▸ THE PROBLEM: Read the records below and report each line in which "PBEsol" occurs.

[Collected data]
== Segment start ==

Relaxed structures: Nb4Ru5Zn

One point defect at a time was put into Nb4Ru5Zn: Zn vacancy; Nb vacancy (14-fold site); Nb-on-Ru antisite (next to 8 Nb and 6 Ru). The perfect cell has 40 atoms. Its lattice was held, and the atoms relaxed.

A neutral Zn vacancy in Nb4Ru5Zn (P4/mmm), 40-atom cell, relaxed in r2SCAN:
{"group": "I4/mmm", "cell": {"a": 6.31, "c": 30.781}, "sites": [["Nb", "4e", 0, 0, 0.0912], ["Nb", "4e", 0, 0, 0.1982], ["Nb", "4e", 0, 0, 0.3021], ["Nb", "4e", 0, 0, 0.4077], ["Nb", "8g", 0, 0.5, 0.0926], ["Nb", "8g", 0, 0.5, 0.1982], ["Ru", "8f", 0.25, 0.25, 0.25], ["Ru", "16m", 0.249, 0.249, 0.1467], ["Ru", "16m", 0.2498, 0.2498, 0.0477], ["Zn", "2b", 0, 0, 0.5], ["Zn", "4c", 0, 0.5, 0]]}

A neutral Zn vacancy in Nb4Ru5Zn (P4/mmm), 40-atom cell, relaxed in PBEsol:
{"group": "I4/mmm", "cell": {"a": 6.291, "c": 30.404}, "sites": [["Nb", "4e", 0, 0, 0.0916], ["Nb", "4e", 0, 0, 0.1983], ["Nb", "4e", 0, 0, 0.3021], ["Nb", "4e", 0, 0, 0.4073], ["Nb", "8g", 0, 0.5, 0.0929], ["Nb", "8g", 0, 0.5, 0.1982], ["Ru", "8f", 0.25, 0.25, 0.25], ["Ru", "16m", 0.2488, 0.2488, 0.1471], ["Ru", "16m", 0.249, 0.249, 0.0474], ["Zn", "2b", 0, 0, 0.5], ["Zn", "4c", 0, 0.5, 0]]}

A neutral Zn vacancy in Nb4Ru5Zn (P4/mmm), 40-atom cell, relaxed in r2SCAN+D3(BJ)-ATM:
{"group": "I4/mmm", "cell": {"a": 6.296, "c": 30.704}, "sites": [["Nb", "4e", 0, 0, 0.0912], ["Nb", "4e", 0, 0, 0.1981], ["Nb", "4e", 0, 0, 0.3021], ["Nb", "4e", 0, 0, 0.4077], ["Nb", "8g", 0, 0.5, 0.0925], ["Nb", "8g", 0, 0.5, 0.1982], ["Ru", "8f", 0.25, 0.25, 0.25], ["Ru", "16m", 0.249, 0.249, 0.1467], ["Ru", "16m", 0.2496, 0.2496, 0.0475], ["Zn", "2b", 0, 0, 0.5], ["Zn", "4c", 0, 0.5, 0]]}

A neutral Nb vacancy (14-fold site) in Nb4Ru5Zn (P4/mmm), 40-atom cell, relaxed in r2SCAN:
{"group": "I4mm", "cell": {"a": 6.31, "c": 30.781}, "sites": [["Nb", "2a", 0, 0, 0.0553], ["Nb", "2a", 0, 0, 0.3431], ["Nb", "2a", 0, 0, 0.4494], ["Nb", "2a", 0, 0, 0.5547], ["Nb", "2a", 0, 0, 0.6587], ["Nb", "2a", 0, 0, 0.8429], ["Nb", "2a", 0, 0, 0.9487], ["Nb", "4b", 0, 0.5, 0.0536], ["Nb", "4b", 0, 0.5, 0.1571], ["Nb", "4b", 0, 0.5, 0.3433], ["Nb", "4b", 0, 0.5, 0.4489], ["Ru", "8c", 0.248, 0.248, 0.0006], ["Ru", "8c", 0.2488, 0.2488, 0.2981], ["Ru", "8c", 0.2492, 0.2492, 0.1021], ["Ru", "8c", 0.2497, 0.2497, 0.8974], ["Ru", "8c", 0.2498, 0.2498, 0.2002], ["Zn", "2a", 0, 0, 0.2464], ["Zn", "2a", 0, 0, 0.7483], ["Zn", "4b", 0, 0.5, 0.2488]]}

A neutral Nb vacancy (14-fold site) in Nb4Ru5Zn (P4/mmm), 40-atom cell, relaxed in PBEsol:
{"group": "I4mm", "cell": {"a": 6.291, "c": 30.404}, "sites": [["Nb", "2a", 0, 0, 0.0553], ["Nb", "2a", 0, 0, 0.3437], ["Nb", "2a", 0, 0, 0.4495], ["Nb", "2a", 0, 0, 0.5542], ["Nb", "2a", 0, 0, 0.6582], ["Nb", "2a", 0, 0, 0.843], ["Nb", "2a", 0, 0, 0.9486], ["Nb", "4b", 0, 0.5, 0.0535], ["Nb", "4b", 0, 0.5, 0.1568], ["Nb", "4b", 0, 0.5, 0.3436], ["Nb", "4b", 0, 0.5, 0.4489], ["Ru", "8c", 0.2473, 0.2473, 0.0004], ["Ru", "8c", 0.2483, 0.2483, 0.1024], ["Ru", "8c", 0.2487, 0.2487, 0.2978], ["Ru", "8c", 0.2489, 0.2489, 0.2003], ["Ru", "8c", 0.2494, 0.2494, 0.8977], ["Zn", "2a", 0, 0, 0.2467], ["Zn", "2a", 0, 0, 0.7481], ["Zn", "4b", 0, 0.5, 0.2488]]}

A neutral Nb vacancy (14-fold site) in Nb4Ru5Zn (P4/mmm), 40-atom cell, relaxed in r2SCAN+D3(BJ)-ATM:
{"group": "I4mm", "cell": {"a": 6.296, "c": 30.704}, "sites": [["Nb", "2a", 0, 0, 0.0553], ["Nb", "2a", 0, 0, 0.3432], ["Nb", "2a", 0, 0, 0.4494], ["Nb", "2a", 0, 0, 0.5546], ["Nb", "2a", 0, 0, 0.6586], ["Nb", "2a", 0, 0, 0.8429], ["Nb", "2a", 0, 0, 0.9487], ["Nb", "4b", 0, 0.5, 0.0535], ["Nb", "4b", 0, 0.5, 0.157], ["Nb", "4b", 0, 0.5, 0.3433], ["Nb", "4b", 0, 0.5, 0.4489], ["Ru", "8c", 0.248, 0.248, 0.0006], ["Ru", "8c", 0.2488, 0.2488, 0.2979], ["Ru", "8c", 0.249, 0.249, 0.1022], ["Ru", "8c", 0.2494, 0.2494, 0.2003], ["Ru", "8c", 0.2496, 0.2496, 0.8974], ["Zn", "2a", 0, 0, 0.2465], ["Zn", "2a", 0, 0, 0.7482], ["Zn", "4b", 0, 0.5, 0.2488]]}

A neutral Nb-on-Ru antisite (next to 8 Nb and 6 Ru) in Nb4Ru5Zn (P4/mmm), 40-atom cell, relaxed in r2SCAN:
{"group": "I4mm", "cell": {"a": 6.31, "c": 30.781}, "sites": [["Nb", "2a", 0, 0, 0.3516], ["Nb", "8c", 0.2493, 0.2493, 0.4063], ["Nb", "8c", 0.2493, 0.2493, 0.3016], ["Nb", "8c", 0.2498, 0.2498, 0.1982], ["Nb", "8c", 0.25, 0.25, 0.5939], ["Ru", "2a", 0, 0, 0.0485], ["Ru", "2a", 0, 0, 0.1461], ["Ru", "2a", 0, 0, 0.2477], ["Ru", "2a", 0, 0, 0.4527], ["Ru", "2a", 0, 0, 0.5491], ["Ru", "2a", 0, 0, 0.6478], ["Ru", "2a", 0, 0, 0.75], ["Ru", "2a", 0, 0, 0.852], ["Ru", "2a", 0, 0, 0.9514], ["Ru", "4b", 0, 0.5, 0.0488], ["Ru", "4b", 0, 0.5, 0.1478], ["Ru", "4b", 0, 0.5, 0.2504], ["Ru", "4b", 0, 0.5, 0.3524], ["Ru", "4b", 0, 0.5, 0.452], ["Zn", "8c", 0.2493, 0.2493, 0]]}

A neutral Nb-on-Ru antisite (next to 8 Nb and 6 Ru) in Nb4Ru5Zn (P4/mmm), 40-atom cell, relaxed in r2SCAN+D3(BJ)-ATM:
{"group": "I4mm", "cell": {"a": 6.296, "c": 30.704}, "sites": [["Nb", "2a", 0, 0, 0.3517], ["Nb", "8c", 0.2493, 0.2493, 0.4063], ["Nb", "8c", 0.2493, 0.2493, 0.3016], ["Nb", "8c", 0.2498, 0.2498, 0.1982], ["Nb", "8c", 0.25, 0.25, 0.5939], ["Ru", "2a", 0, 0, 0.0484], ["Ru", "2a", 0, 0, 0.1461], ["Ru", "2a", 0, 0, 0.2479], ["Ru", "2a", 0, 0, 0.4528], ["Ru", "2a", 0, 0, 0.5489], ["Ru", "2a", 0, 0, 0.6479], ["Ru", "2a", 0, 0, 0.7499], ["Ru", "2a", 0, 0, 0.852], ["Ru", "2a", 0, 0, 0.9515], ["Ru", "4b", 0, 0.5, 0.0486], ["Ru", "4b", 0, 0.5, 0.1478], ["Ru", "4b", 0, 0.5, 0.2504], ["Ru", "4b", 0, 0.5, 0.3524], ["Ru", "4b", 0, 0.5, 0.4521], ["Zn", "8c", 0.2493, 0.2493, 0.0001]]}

== Segment end ==

▸ FINISHED EXERCISE:
A neutral Zn vacancy in Nb4Ru5Zn (P4/mmm), 40-atom cell, relaxed in PBEsol:
A neutral Nb vacancy (14-fold site) in Nb4Ru5Zn (P4/mmm), 40-atom cell, relaxed in PBEsol:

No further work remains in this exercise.